The video shows reconstructed mesh models of the city of Rome. The meshes were constructed using “Structure from Motion“, a “process of finding the three-dimensional structure by analyzing the motion of an object over time”. In this case, the motion is actually the motion of tourists around the city, capturing the same buildings from many different angles. The power of such an approach is that thousands of creative-commons images of a particular city can be retrieved with a quick flickr search.
Sameer Agarwal‘s team have built on existing reconstruction technology such as Microsoft’s PhotoSynth, and PhotoTourism, part of Washington U’s Community Photo Collections project. The big improvement however, is that they have extended it to run on many computers in parallel, thus allowing it to quickly process thousands of photos:
The data set consists of 150,000 images from Flickr.com associated with the tags “Rome” or “Roma”. Matching and reconstruction took a total of 21 hours on a cluster with 496 compute cores.
Previous Systems
I have been experimenting with structure-from-motion for a while now. Since late 2008, Photosynth has allowed users to upload and process their own photosets, and there are tools available (binarymillenium exporter, Photosynth Point Cloud Exporter) for exporting the resulting point-cloud, producing results like this:
Unfortunately, I have not had very successful results with my own photosets using PhotoSynth; the algorithm has failed to match images up correctly.

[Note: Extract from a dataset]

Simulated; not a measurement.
{"formula": "Ti6InSb2", "space_group": "P-62m", "property": "relaxed structure and formation energy", "method": {"name": "r²SCAN", "program": "dft", "known_error": "On compounds other than oxides and halides in our tests, it missed measured formation enthalpies by 0.06 eV per atom and volumes by 1.6% on average. Its competing phases and elements may have used any of our builds. Put on one zero, their energies agreed within 0.13 meV per atom in nine of ten, but about one magnetic run in fifty ended in another state."}, "notes": ["A learned potential took the relaxation's first steps, and DFT finished it. No distortion of lower symmetry was looked for, except any that an order of spins or orbitals brings, so the crystal may be unstable against one.", "The values with spin–orbit coupling rest on a further run, with no atom moved. All the others leave it out.", "The hull is built from a list of measured and predicted phases of these elements, in the same method. Most of those were relaxed by a learned potential and then loosely by DFT, which in a few left the potential's cell as it was.", "In our tests the cohesive energies of 22 transition metals missed by 0.4 eV per atom on average, and a compound carries its elements' errors in proportion.", "The states at the Fermi level are averaged over about 0.1 eV.", "A label such as Ti1 counts that element's sites, in the structure's order.", "The formation energy is relative to ω-Ti (lower in r²SCAN than its usual form), tetragonal In and rhombohedral Sb.", "Our list of phases has no other structure of this formula, so none was compared."], "structure": {"cell": {"a": 7.267, "c": 3.73}, "sites": [["Ti", "3f", 0.408, 0, 0], ["Ti", "3g", 0.7407, 0, 0.5], ["In", "1a", 0, 0, 0], ["Sb", "2d", "1/3", "2/3", 0.5]], "relaxed_in": "r²SCAN", "before_relaxation": {"source": "a calculated one from the Open Quantum Materials Database", "space_group": "P-62m", "cell": {"a": 7.289, "c": 3.709}, "sites": [["Ti", "3f", 0.4081, 0, 0], ["Ti", "3g", 0.7387, 0, 0.5], ["In", "1a", 0, 0, 0], ["Sb", "2d", "1/3", "2/3", 0.5]]}}, "values": {"formation_energy_eV_per_atom": -0.348, "energy_above_hull_meV_per_atom": 95, "cohesive_energy_eV_per_atom": 4.3, "band_gap_eV": 0.0, "states_at_fermi_level_per_eV_per_atom": 0.48, "unenhanced_sommerfeld_coefficient_mJ_per_K2_per_mol_of_atoms": 1.14, "density_g_per_cm3": 6.28, "volume_Å3_per_atom": 18.95, "magnetic_order": "none", "formation_energy_with_spin_orbit_eV_per_atom": -0.349, "band_gap_with_spin_orbit_eV": 0.0, "states_at_fermi_level_with_spin_orbit_per_eV_per_atom": 0.48, "dimensions_of_bonding": 3, "is_polar": false, "nearest_neighbours_Å": {"Ti–In": 2.65, "Ti–Sb": 2.73}, "neighbours": {"Ti1": "4 Sb at 2.89 Å, 1 In at 2.96 Å and 6 Ti (2 at 3.05 and 4 at 3.20 Å)", "Ti2": "2 In at 2.65 Å, 2 Sb at 2.73 Å and 8 Ti (2 at 3.05, 4 at 3.20 and 2 at 3.26 Å)", "In": "9 Ti (6 at 2.65 and 3 at 2.96 Å) [tricapped trigonal prism]", "Sb": "9 Ti (3 at 2.73 and 6 at 2.89 Å)"}, "shortest_distances_of_other_pairs_Å": {"In–In": 3.73, "Sb–Sb": 3.73}, "lowest_mixture_of_other_formulas": [{"formula": "Ti2Sb", "space_group": "Cmce", "share_of_atoms": 0.667, "formation_energy_eV_per_atom": -0.551, "structure_is_from": "our own calculations"}, {"formula": "Ti2In", "space_group": "I4/mmm", "share_of_atoms": 0.333, "formation_energy_eV_per_atom": -0.227, "structure_is_from": "OQMD"}], "energy_above_that_mixture_meV_per_atom": 95}, "notes_on_the_results": {"notes": ["No lower state came from starting with parallel or opposed spins."]}, "run_times": {"relaxation_and_ground_state": ["The learned potential PET-MAD, first guess at the structure, which DFT may not use (9 atoms): 12 s on 4 vCPUs (AMD EPYC).", "r²SCAN single point, 9 runs: from 16 s to 72 s (both of those: 9 atoms, 250 k-points, spin-polarised, light settings) on 4 vCPUs, summing to 5.2 min.", "r²SCAN single point, 3 runs (18 atoms, 180 k-points, spin-polarised, light settings): 30 to 56 s each on 16 vCPUs, summing to 2.1 min.", "r²SCAN relaxation (9 atoms, 250 k-points, 6 steps): 32 s on 4 vCPUs (Intel Xeon).", "r²SCAN single point with band energies (9 atoms, 396 k-points, bands at 132 k-points): 11 s on 16 vCPUs (Intel Xeon).", "r²SCAN single point with density of states (9 atoms, 128 k-points, 1,024-point k-mesh for the density of states): 21 s on 4 vCPUs (Intel Xeon).", "r²SCAN+SOC single point with density of states (9 atoms, 128 k-points, 1,024-point k-mesh for the density of states): 55 s on 16 vCPUs (Intel Xeon).", "Together these used 76 vCPU-minutes."]}}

Video-based structure-from-motion
After disappointing results from image based structure-from-motion, I experimented with video-based processing. The theoretical advantage of video-based processing is that there are constraints on the positions of each concurrent frame, as the camera travels through its path of motion. There are a handful of camera-tracking applications designed for video production, intended to allow overlay of computer-generated content which moves correctly with the rest of the scene. Voodoo Camera Tracker is total free, and allows exporting of calculated point-clouds. The following are the quite promising results from an initial test:
PhotoTourism code
Excitingly, Washington U. has released the updated code used for PhotoTourism at the Bundler website. According to the site, Bundler is
a structure-from-motion system for unordered image collections (for instance, images from the Internet) written in C and C++. An earlier version of this system was used in the Photo Tourism project.
It will be interesting to see how robust the calculated camera-positions/point-clouds will be from this system. I will post results as I get them.
If you’ve had any experience with any of these systems, I’d love to hear from you (via the comments) as to the outcomes!
talkie_tim
Jan 21, 2010 -
That’s a pretty cool concept. I’d love to see some landmarks local to me being modelled using this method. Most popular subjects in Bristol are the cranes in the docks, Clifton Suspension Bridge and the crystal ball in Millennium square.
Josh
Jan 21, 2010 -
The Bundler code is there for the taking (Windows Binary or source code available). Maybe this could be your homework for the week? It combines well with your EOS 450D shutterbugging 🙂
Phil Wilson
Jan 22, 2010 -
That Voodoo tracker example is fascinating.
At work we’ve been thinking about whether there’s anything we can do in this area to help prospective students get an idea about what the university is like both before they see it and whilst they’re visiting. There are some low-hanging fruit like Layar but also better mapping and routing using a combination of openstreetmap’s path detail and google map’s aerial photography but I hadn’t thought about using Photosynth and certainly not anything more advanced.
Josh
Jan 23, 2010 -
I’m not convinced that PhotoSynth itself has come far enough to actually be helpful. The feature-point match up isn’t very good, and I personally get very little out of their image navigation interface.
Some of this current research though is really on the cusp, about to become something really useful. Being able to tap into a world of freely contributed images, which are often timestamped, lets you reconstruct places without having to assume things are static, or having any preconceptions or structure to your mapping (I would argue).
Another project from Washington Uni (that I want to post about) tries to reconstruct the architectural structure from images.
Of course, it would be fun – and probably not too difficult – to look at all these city mapping systems, find where there are holes in their coverage (say a particular nook in the Notre Dame or Coliseum) and digitally insert yourself as a statue into some pictures. Then seed a few flickr accounts with them. The next iteration of digital reconstruction projects will pick it up. Want to help?